● **Exercise details**
Please answer these questions from the fiction writing tips below.
(a) What two character details does the text offer as more memorable than lengthy head-to-toe descriptions?
(b) What three parts does every story need?
(c) What should you do if you're unsure whether a story is best told in first person or third person?

● **Selected extract**
━━━━

The writing tips below focus on the technical and creative writing process rather than the business end of things. You can take a few of these writing tips or take them all. And add your own fiction writing tips by leaving a comment.

  1. Read more fiction than you write.
  2. Don’t lock yourself into one genre (in reading or writing). Even if you have a favorite genre, step outside of it occasionally so you don’t get too weighed down by trying to fit your work into a particular category.
  3. Dissect and analyze stories you love from books, movies, and television to find out what works in storytelling and what doesn’t.
  4. Remember the credence of all writers: butt in chair, hands on keyboard.
  5. Don’t write for the market. Tell the story that’s in your heart.
  6. You can make an outline before, during, or after you finish your rough draft. An outline is not necessary, nor is it written in stone, but it can provide you with a roadmap, and that is a mighty powerful tool to have at your disposal.
  7. You don’t always need an outline. Give discovery writing a try.
  8. Some of the best fiction comes from real life. Jot down stories that interest you whether you hear them from a friend or read them in a news article.
  9. Real life is also a great source of inspiration for characters. Look around at your friends, family, and coworkers. Magnify the strongest aspects of their personalities and you’re on your way to crafting a cast of believable characters.
  10. Make your characters real through details. A girl who bites her nails or a guy with a limp will be far more memorable than characters who are presented with lengthy head-to-toe physical descriptions.
  11. The most realistic and relatable characters are flawed. Find something good about your villain and something dark in your hero’s past.
  12. Avoid telling readers too much about the characters. Instead, show the characters’ personalities through their actions and interactions.
  13. Give your characters difficult obstacles to overcome. Make them suffer. That way, when they triumph, it will be even more rewarding.
  14. Explore the human condition.
  15. Make sure you understand the three act structure. Every story needs a beginning, a middle, and an end.
  16. Memorize the Hero’s Journey. Use it.
  17. Cultivate a distinct voice. Your narrator should not sound warm and friendly in the first few chapters and then objective and aloof in later chapters. The voice should be consistent and its tone should complement the content of your book.
  18. Give careful consideration to the narrative. Is the story best told in first person or third person? If you’re not sure, write a few pages in each narrative style to see what works best.

━━━━

● **Data extract**
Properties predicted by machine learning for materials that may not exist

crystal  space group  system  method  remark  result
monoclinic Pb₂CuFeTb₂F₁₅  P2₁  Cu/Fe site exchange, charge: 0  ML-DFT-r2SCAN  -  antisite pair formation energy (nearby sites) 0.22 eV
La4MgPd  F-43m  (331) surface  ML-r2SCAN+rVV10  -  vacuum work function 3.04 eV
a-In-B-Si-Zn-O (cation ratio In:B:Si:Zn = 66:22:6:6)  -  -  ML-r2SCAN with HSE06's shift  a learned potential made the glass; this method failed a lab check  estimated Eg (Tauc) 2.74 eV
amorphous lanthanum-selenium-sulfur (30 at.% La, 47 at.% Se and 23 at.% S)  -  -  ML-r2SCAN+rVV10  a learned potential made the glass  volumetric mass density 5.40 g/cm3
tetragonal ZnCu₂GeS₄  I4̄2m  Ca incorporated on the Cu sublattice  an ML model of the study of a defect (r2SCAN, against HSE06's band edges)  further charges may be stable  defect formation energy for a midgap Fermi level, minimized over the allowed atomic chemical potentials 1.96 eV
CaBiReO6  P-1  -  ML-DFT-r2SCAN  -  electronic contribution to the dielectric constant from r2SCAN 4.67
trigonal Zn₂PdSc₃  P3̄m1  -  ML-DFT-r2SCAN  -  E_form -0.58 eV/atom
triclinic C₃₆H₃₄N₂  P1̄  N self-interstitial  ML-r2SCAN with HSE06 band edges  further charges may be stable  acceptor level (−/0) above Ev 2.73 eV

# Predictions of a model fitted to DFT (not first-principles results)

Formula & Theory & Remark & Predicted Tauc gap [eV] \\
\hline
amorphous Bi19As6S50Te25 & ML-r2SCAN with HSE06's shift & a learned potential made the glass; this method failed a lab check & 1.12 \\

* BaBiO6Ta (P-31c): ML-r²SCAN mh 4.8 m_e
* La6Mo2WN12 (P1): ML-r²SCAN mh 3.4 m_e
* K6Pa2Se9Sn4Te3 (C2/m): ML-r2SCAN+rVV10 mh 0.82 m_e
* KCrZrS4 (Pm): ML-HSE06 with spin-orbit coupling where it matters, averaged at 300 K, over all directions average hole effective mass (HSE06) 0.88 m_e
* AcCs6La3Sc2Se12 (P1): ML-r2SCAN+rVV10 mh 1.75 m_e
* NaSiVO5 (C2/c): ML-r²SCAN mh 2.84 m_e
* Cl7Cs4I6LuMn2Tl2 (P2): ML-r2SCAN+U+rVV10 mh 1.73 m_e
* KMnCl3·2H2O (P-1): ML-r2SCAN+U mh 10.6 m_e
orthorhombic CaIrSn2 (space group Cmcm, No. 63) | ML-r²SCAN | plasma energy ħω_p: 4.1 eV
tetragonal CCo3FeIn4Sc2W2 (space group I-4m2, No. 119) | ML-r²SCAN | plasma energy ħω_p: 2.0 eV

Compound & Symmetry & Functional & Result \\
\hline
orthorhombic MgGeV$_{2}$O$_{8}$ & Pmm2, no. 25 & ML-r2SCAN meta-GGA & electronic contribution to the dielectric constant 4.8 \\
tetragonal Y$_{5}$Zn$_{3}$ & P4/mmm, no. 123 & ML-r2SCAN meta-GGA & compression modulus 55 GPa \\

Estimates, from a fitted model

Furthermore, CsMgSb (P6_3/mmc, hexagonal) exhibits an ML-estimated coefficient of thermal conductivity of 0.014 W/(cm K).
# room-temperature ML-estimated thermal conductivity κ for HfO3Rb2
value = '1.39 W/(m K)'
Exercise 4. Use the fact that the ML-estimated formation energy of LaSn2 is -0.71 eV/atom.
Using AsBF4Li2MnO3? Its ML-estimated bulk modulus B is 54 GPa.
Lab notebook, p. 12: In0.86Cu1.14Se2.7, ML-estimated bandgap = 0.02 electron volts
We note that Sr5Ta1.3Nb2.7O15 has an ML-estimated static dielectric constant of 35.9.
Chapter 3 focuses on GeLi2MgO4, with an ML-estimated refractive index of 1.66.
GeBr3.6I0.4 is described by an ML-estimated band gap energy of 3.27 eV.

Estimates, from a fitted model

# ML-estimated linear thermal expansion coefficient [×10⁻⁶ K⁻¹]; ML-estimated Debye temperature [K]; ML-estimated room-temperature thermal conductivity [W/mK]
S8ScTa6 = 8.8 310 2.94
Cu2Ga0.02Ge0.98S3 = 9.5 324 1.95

━━━━

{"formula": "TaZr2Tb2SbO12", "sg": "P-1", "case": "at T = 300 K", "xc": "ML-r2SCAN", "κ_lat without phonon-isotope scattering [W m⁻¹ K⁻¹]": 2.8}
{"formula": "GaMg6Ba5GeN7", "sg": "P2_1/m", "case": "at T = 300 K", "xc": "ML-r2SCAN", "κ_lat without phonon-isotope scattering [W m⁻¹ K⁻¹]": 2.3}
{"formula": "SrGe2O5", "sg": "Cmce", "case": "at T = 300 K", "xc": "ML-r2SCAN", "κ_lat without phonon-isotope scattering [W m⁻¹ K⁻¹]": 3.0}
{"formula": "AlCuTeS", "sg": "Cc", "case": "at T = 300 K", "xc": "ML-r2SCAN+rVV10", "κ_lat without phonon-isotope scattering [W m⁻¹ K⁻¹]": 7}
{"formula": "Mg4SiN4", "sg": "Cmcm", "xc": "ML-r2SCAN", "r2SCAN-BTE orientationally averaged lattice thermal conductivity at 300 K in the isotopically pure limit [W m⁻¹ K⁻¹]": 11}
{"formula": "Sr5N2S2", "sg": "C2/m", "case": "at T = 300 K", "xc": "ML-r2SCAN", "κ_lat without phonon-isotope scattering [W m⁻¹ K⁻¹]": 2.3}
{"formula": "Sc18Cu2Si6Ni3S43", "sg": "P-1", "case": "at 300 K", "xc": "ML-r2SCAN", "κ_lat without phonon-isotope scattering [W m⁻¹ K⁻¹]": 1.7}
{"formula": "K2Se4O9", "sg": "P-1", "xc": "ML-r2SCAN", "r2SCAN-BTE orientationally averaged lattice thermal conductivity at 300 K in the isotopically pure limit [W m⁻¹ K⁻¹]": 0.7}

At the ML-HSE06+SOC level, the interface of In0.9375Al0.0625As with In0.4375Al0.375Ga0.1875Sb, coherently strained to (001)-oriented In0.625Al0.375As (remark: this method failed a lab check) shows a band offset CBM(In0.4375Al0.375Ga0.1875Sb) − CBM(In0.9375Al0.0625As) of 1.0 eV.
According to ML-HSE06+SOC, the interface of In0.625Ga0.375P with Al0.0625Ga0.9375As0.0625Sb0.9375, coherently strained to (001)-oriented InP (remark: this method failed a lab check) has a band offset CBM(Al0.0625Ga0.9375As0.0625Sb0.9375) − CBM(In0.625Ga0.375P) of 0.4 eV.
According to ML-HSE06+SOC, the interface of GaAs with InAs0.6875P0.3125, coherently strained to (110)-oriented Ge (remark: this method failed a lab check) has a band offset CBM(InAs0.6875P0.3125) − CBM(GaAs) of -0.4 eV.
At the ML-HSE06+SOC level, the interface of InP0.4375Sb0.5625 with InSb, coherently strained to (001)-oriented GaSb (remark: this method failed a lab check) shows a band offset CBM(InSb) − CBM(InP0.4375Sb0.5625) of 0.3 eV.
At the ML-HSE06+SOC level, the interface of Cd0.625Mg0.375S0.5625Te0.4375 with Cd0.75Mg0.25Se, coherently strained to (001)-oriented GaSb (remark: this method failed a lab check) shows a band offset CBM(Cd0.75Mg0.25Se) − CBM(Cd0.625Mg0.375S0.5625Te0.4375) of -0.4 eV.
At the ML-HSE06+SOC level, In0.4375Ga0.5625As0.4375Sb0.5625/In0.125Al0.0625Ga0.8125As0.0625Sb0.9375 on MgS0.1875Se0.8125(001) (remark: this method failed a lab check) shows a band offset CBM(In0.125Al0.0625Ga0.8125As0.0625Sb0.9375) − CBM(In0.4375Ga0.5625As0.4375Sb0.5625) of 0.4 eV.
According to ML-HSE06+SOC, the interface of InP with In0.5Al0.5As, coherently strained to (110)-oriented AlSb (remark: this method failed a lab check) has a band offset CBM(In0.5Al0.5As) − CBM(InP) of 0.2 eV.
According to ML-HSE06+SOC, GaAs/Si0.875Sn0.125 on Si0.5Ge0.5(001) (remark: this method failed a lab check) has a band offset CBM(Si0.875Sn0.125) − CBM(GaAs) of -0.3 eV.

━━━━

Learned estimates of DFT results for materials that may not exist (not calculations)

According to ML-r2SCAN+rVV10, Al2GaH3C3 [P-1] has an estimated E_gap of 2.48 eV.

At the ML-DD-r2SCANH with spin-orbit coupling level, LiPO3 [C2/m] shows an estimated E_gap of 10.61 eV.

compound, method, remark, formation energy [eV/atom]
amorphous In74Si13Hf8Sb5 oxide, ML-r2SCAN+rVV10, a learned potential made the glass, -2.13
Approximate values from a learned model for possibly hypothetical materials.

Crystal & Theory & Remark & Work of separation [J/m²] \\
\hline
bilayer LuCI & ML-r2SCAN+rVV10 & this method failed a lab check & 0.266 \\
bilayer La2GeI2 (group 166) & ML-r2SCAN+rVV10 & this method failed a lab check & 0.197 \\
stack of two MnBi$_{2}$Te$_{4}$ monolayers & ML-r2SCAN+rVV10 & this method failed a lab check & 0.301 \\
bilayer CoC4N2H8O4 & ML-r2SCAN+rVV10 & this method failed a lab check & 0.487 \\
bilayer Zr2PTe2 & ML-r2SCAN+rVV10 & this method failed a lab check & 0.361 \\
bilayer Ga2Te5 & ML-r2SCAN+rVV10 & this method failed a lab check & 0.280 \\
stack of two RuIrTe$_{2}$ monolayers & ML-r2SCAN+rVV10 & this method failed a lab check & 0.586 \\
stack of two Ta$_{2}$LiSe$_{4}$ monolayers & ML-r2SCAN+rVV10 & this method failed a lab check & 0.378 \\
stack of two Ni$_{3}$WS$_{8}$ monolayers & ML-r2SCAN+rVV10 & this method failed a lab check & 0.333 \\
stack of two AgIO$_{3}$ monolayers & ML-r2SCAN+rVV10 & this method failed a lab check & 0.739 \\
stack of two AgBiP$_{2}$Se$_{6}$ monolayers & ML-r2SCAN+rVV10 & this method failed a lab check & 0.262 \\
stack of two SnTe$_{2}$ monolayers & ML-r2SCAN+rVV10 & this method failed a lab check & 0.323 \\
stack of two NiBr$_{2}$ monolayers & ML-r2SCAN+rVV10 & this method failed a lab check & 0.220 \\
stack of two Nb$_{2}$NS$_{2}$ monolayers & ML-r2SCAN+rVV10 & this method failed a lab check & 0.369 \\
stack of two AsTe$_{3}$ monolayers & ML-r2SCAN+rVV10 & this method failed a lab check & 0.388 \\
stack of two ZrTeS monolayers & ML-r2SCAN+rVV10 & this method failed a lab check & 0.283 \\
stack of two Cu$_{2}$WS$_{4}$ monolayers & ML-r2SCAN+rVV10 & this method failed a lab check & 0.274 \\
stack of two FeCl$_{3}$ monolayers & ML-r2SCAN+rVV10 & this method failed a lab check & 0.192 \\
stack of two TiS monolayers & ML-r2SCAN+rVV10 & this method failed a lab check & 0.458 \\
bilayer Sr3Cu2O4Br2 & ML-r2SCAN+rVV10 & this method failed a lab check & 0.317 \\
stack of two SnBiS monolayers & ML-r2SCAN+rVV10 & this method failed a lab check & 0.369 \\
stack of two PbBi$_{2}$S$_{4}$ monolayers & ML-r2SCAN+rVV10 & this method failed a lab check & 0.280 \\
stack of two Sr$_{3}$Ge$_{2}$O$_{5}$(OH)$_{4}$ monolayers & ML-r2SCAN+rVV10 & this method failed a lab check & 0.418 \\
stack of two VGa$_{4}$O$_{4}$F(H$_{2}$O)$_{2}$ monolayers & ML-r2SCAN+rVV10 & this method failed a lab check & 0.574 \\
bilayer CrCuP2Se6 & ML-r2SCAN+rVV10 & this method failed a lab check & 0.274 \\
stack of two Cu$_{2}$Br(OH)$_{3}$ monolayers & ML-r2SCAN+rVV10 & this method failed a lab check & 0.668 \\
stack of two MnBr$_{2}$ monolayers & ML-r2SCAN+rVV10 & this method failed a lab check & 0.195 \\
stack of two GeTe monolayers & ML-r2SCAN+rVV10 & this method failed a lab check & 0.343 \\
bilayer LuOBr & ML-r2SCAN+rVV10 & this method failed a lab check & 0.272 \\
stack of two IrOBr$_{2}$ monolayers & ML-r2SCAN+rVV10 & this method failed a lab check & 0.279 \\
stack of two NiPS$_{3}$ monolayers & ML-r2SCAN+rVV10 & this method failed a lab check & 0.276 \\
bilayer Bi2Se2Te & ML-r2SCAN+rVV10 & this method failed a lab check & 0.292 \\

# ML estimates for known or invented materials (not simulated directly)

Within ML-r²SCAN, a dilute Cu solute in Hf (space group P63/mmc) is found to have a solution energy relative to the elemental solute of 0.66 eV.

━━━━

● **Written solution**
(a) A girl who bites her nails or a guy with a limp.
(b) A beginning, a middle, and an end.
(c) Write a few pages in each narrative style to see what works best.